UF closes to celebrate Juneteenth
The University of Florida will be closed on Monday, June 19 in recognition of Juneteenth.
The holiday commemorates the news of the Emancipation Proclamation freeing enslaved African Americans reaching Texas in 1865, nearly two years after the proclamation was issued, according to the White House’s Proclamation on Juneteenth Day of Observance, 2021.
The day became an official holiday in 2021 and is the first time a federal holiday has been added since Martin Luther King Jr. Day in 1983.
“When a holiday that is celebrating the experiences of African Americans gets recognized by the federal government, it is saying our history is intertwined,” said Riché J. Daniel Barnes, associate professor of anthropology in African American studies. “Dr. King’s birthday becoming a holiday is saying that he is not just an African American hero but is also an American hero.”
Barnes, who is African American, said she celebrated Juneteenth with a community barbecue while growing up. Party-goers dressed in red, drinking punch and eating red velvet cake, to represent the blood shed throughout enslavement.
Barnes grew up celebrating the emancipation on two different occasions — Juneteenth and Watch Night. She and her family would go to church service every New Years Eve to celebrate what some call Emancipation Eve to remember the enslaved African Americans awaiting the Emancipation Proclamation, which was issued on New Years Day 1863.
“This obviously gives another reason to be off in the summer and another reason to have a cookout or to have a festival for people in a community regardless of race and ethnicity,” she said. “We can all come together and have fun.”
The City of Gainesville began their celebration on May 20, Florida’s Emancipation Day, and will go until Juneteenth with events like a breakfast and a festival.

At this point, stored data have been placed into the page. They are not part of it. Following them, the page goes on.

Computed values

With harmonic transition-state theory on r2SCAN+rVV10//rev-vdW-DF2, we obtain for the surface reaction CH3CH_ads → CH3C_ads + H_ads on single-crystal Mo(321) (remark: the same calculation in rev-vdW-DF2 missed its lab check on barriers) a lg(k_fwd/s⁻¹) at 200 °C of 10.5, a lg(k_fwd/s⁻¹) at 300 °C of 10.9, a lg(k_fwd/s⁻¹) at 400 °C of 11.2 and a log10 of the reverse reaction rate per site in s⁻¹ at unit coverages and 300 °C of 2.9.
Calculations on ligand exchange between [Hf(OH)6]²⁻ and H2O2 in water (yielding [Hf(O2)(OH)4(H2O)]²⁻ + H2O) (ligand, in any protonation state: peroxide) with ωB97M-V/C-PCM//B3LYP-D4 with no outer waters (remark: not checked against measurements, and ωB97M-V/SMD's mean absolute error on binding constants is 8.1 log units) yield a base-10 logarithm of the equilibrium constant at 25 °C of 0.9.
Calculations on the gas-phase reaction TeMe(OMe) → TeMe + OMe with ωB97M-V//PBE0-D3(BJ) (remark: not checked against measurements; spin-orbit coupling is treated only roughly) yield a bond dissociation enthalpy, ΔH_298 of 201.3 kJ/mol, a ΔrG (298 K, 1 bar) of 158 kJ/mol, a ΔrG (500 K, 1 bar) of 127 kJ/mol and a ΔrG (700 K, 1 bar) of 96 kJ/mol.
Calculations on wurtzite Al0.67Sc0.33N with Zn on 8.33% of the cation sites and O on 8.33% of the anion sites (stress-free, one quasi-random Al28Sc16Zn4N44O4 cell) with DFT-HSE06 (remark: the same calculation in r2SCAN+rVV10 missed its lab check) yield a kt² of 25.6 %.
Calculations on an O atom (bonded to 2 In, 1 Ga and 1 Zn at 1.89 to 2.32 Å) in amorphous In-Ga-Zn oxide (In:Ga:Zn = 4:2:3) (defect-free, quenched sample 3) with HSE06 on r2SCAN geometries (remark: such values missed their lab check; a learned potential made the glass; the sign means little, as η is near 1) yield an electric quadrupole coupling constant C_Q of the O-17 nucleus of -2.32 MHz.
With LC-ωPBE-D3(BJ)/SMD//B3LYP-D4 with no outer waters and a literature proton hydration energy, we obtain for the aqueous equilibrium [CeF4(H2O)2]⁻ ⇌ [CeF4(OH)(H2O)]²⁻ + H⁺ (remark: the same calculation in ωB97M-V/SMD missed its lab check; the method's mean absolute error on like measurements is 4.1 log units) a −log₁₀ Ka (T = 25 °C) of 17.9.
With r2SCAN on r2SCAN+rVV10 geometries, we obtain for a surface Al atom (bonded to 6 Ru and Al, and to O of the adsorbate; 0.2 Å above the adsorbate-free surface's top heavy atom) beside reacted RuO4 (split into O2Ru (on Al and Ru) and 2 × O (on Al and Ru)) on clean (110) surface of RuAl (coverage = 1.00/nm2) (remark: other products may be lower) a Bader charge on Al in the ground state of 1.89 e and an atoms-in-molecules (AIM) charge on Al with the core vacancy present and its charge counted of 0.87 e.
Calculations on gas-phase H2O⁺ formation via e⁻ + Fe(CO)4(OH2) → Fe(CO)4 + H2O⁺ + 2e⁻ with B2GP-PLYP-D3(BJ)//ωB97X-D3(BJ) (remark: not checked against measurements; the double hybrid and the other functionals disagree; a ground state's spin is unsure; spin-contaminated) yield a thermochemical threshold at 0 K of 14.01 eV.
With DFT-r2SCAN, we obtain for a complex of Si on the Ga site and H in an interstitial position in GaN (ground-state structure at each charge state q) (remark: not checked against measurements) a relaxation volume in charge state 0 of -2.5 Å3, a dE_f/dε for biaxial strain in the (001) plane, tension positive, q = 0 of 79 meV/%, a minimum ∂E_form/∂ε over orientations, uniaxial tension along [100] with lateral relaxation, charge state 0 of 9 meV/% and a maximum ∂E_form/∂ε over orientations, uniaxial tension along [100] with lateral relaxation, charge state 0 of 35 meV/%.
With r2SCAN+rVV10//rev-vdW-DF2, we obtain for the reaction Ir(chd)* → Ir* + chd* on Ir(111) (chd: 1,3-cyclohexadiene) (remark: the same calculation in rev-vdW-DF2 missed its lab check; DFT didn't follow the whole path) a reaction barrier measured from the adsorbed reactant of 1.05 eV.
Calculations on polar orthorhombic (Pca21) ZrO2 with Sc on 6.25% of the cation sites and compensating vacancies on 1.56% of the O sites ((001) thin film, in-plane biaxial strain +3%, one Zr30Sc2O63 quasirandom supercell, homogeneous ferroelectric switching with the path passing through the tetragonal polymorph) with DFT-PBEsol (remark: not checked against measurements; the tetragonal structure is no minimum here, so the path may pass by others) yield an E_reversed − E_initial (dopants fixed in place) of 5.2 meV per formula unit and a switched charge density along c divided by two (Ps) of 38.6 μC cm⁻².
Calculations on the gas-phase reaction CH3CH(OH)CH2NCH2 → CH3CHCHNCH2 + H2O with PBE0-D3(BJ) (remark: not checked against measurements) yield a reaction enthalpy ΔrH at T = 298 K of 44.0 kJ/mol and a reaction entropy at 298 K and 1 bar of 155 J/(mol K).
With optB88-vdW//rev-vdW-DF2, we obtain for AlH(CH3)Br adsorbate on Al3Ta(110), Al-terminated (remark: the same calculation in rev-vdW-DF2 missed its lab check) an adsorbate binding energy (negative = attractive) of -2.02 eV and a formation energy ΔEf with respect to solid aluminum and gaseous HBr, CH4 and H2 of -2.25 eV.
Calculations on an O vacancy with added 2 H near the interface of amorphous Al2O3 on amorphous SiO2 (0.6 Å into the amorphous Al2O3 from interface 1) with DFT-HSE06 (remark: one site in one model) yield an integrated spin density in charge state +1 of 1 Bohr magnetons and a peak single-atom spin from Hirshfeld population analysis, on Al, in the +1 charge state of 0.39 Bohr magnetons.
With HSE06 on r2SCAN geometries, we obtain for an O atom (bonded to 1 In, 1 Ga and 1 Zn; to 1 In, 1 Ga and 2 Zn without the defect; 2.98 Å from the defect) at an O vacancy (charge +2; the missing O was bonded to 1 In, 1 Ga and 1 Zn; nearest metals In at 2.1 Å, Zn at 2.2 Å, Ga at 2.4 Å, Zn at 2.9 Å and Zn at 3.0 Å) in InGaZnO4 with an amorphous structure (remark: such values missed their lab check; a learned potential made the glass) an electric quadrupole coupling constant C_Q of the O-17 nucleus of 5.27 MHz.
Calculations on a Zn atom (bonded to 4 O; 3.59 Å from the defect) at an O vacancy holding two H (charge +2; as one H on metal and a hydroxyl; the missing O was bonded to 1 Ga and 3 Zn; nearest metals Ga at 1.9 Å, Zn at 1.9 Å, Zn at 2.1 Å, Zn at 2.8 Å and Zn at 3.3 Å) in amorphous Ga-Zn-O with Ga:Zn = 1:2 with LAK on r2SCAN geometries (remark: such values missed their lab check; a learned potential made the glass) yield a ⁶⁷Zn C_Q of 28.1 MHz.
Calculations on gaseous SiF3(OAc)⁻ (doublet, anion of: (acetato)trifluorosilane) with ωB97X-D3(BJ) yield a shortest distance from the central silicon atom to a ligand fluorine atom of 1.628 Å, a maximum centre-to-ligand Si–F distance of 1.655 Å, a shortest distance from the central silicon atom to a ligand oxygen atom of 1.717 Å, a maximum centre-to-ligand Si–O distance of 1.806 Å, a minimum bond angle θ(F–Si–F) of 93 ° and a θ_max(F–Si–F) of 110 °.
With PBEsol ΔSCF on r2SCAN geometries, we obtain for a complex of F on the O site and H in an interstitial position in monoclinic ZrO2 (charge 0, on the O site with 3 Zr at 2.05 to 2.16 Å, atom: Zr with 1 H at 2.01 Å, 6 O at 2.10 to 2.26 Å and 1 F at 2.20 Å, 2.0 Å from the defect) (remark: such values missed their lab check, which had only other elements) a ΔBE(Zr 3d) vs. defect-free bulk of -0.09 eV.
With r2SCAN+rVV10, we obtain for rutile TiO2 with 1 Al for Ti and 1 Ta for Ti in 8 formula units (lowest arrangement found, (101) film clamped to the lattice of MoO2, space group P1) (remark: not checked against measurements; for one orientation of the dopants) a maximum oxygen offset with respect to its site in the ideal structure of 0.11 Å.
Calculations on an In atom (neighbours O at 2.12, 2.12, 2.15, 2.30, 2.33 and 2.42 Å; nearest metal In at 3.18 Å; 2.7 Å from the defect) at interstitial H (charge +1; as a hydroxyl; nearest metals In at 2.6 Å, Zn at 2.6 Å, In at 2.7 Å, In at 2.8 Å and Ga at 3.2 Å) in In-Ga-Zn oxide (amorphous, 4:1:1 metal atomic ratio) with DFT-r2SCAN (remark: such values missed their lab check, which had only other elements; a learned potential made the glass) yield a C_Q(¹¹⁵In) of -233 MHz and a quadrupolar asymmetry of 0.72.
With DFT-r2SCAN, we obtain for slip by 1/2[1-10] on the (111) plane in GaSb in F-43m (shuffle plane, 3% tension along the slip-plane normal, work done against that constant stress included) (remark: not checked against measurements) an unstable stacking energy, atoms relaxed laterally as well as along the fault normal of 964 mJ/m² and a normalized displacement at the GSFE curve maximum, with sideways relaxation also allowed of 0.5.
Calculations on the reaction Ru(tmm)(CO)3 → Ru(tmm)(CO)2* + CO (Ru(tmm)(CO)3 = tricarbonyl(trimethylenemethane)ruthenium) at a full inhibitor layer of (dimethylamino)trimethylsilane (bound by SiMe3(NMe2) + H* → SiC3H9* + C2H7N; 0.7 per nm²) on methyl-terminated amorphous SiO2 with residual OH (2.8 Si-CH3 and 1.4 OH per nm²), a model of SiOCH (surface cell area 1.45 nm²) with optB88-vdW//r2SCAN+rVV10 (remark: not checked against measurements; one patch of a glass that a learned potential made; the slab may have a lower form) yield a ΔE‡ relative to the separated reactants of 1.09 eV, a barrier height measured from the adsorbed state of 1.82 eV, a shift of the transition-state energy by the inhibitor, inhibited less uninhibited surface, each at its best site of 0.14 eV, a ΔE, separated reactants → adsorbed products of 0.87 eV and a net reaction energy with reactants and products at infinite separation of 1.18 eV.
Calculations on the gas-phase dissociative electron attachment e⁻ + RhMeF → RhMe⁻ + F with B2GP-PLYP-D3(BJ)//ωB97X-D3(BJ) (remark: not checked against measurements; spin-contaminated) yield a thermochemical threshold at 0 K of 3.10 eV.
Calculations on the hcp Ru(0001) / 4 atomic planes of bcc Ta(110) / fcc Rh(111) junction (bottom/middle/top, surface cell ratio 11:9:11, ε_max = 0.3%, in-plane rotation of close-packed rows between adjacent crystals 5° (lower interface), 5° (upper interface)) with DFT-r2SCAN (remark: an idealized interface) yield a Bader charge per area on the lower Ru (positive = electron loss) of -5.3 e/nm², a net Bader charge per unit area of the Ta of 11.6 e/nm² and a σ_Bader(Rh, top) of -6.4 e/nm².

“With the federal government acknowledging this holiday, I believe this brings us closer to a much more thorough telling of the history of this country,” she said. “It’s something that we all should want, and it is an acknowledgment that the United States was formed by a lot of different people. Whether it happened for good reasons or bad reasons, it happened. It needs to be acknowledged, taught, and celebrated.”